Doctor of Education (EdD)


Executive Leadership

First Supervisor

Jeannine Dingus-Eason

Second Supervisor

Chris Henry Hinesley


The United States is becoming more racially diverse. In spite of this increasing diversity, many American schools still remain segregated. Far too many young people are receiving an education without learning the critical skills needed to live, work, and lead in a complex, diverse, and stratified society. Graduating students who know how to positively interact with people from different racial and ethnic backgrounds are essential to American democracy. This qualitative phenomenological study investigated how independent school alumni (ISA) described the schooling experiences that facilitated their understanding of race and ethnicity.

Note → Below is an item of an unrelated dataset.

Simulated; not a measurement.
{"material": "YTe on InGaAs₂(001)", "family": "metallic compounds on III–V and II–VI semiconductors", "design": {"semiconductor": "InGaAs2", "face": "(001)", "contact": "YTe"}, "name": "YTe on InGaAs₂(001)", "semiconductor": "InGaAs2", "semiconductor_face": "(001)", "contact": "YTe", "contact_structure": "relaxed from COD 9008769", "contact_space_group": "Fm-3m", "spin": "none, so any magnetic order is left out", "terminating_element": null, "segregated_element": null, "method": "Periodic cells of alternating semiconductor and contact, each with two interfaces and its own orientation of the contact, which takes the strain. The learned potential PET-MAD chose each cell's endings and arrangement. Our DFT code then relaxed all but the semiconductor's middle in r²SCAN (PAW, 480 eV). A barrier joins r²SCAN's Fermi level to the bulk's HSE06 band edges through the electrostatic potential in that middle, with spin–orbit coupling in the valence edge. It and the interface energy are means of the cell's two interfaces. The interface energy is against the bulk semiconductor and the strained contact, whose strain energy is the learned potential's, at the chemical potentials given, which are in the middle of any range that is left free, and against the pure element for any added atoms. That with no reservoir has each cell at the potentials that favour it least, of those that the two crystals allow with the difference between the two mixed elements held as given. A relaxation has settled once its forces are under 0.12 eV/Å and the next step promises under 0.03 eV, or once they are under 0.35 eV/Å and two steps have gained under 0.03 eV.", "check_against_measurements": {"summary": "This method failed its comparison with measurements on such contacts. Against 47 published barriers of cleanly laid contacts on III–V crystals, nearly all pure metals and two on an antimony-covered face, it was 0.30 eV off (root mean square), and 0.19 eV too low on average. The difference between two contacts on one crystal was 0.22 eV off, which is worse than the 0.17 eV of predicting none, though the difference between two semiconductors under one metal did beat that. These compounds, the ordered alloys and interface energies are unchecked. So these values are this method's, and aren't known to be a real contact's.", "properties": {}}, "notes": ["arsenic's chemical potential is against its layers as r²SCAN relaxed them, which lie much further apart than in grey arsenic", "every interface is clean and at 0 K; the search lets the outer 3 to 4 Å of each crystal mix, which for a reactive metal can take up most or all of the contact, as that may be only 11 Å thick", "the search is short and can miss the lowest arrangement, and the barriers have no image lowering or band bending", "the k-mesh is shifted to leave out the zone's centre, so states at a band's very edge aren't sampled; a negative barrier means that the Fermi level lies in the band, and its size is rough", "VASP supplied the band edges' small steps from the k-mesh to the true extrema, and the spin–orbit shift", "the two mixed elements' chemical potentials differ as the energies of formation of InAs and GaAs do, or as nearly as the contact allows", "InGaAs₂ is an ordered crystal, which stands for the alloy with equal parts"], "caution": "Some of these results are doubtful; see the notes after them.", "electron_barrier_eV": -0.44, "hole_barrier_eV": 0.96, "hse06_band_gap_eV": 0.52, "interface_energy_J_per_m2": -0.33, "interface_energy_with_no_reservoir_J_per_m2": 0.14, "values_are": "means over the cells", "cells_without_a_result": 0, "barrier_standard_error_eV": 0.07,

Intergroup dialogue provided a theoretical lens through which to examine ISA schooling experiences that led to racial and ethnic understanding. This study employed four data gathering techniques: (a) demographic profile sheets, (b) semi-structured interviews, (c) field notes, and, (d) document collection. Data were analyzed using multiple rounds of coding to identify emerging themes. The findings reveal that school social environments facilitate racial and ethnic understanding; racial awareness occurs both inside and outside the classroom through formal instruction and extracurricular activities and programs; racialized activities and spaces lead to the development of personal connections with people from different backgrounds; privilege and power highlight a social divide that intersects race and socioeconomic class; and different levels of readiness to interact with diverse people is indicated in post-secondary settings. Implications for school teachers and leaders as well as for future research are addressed.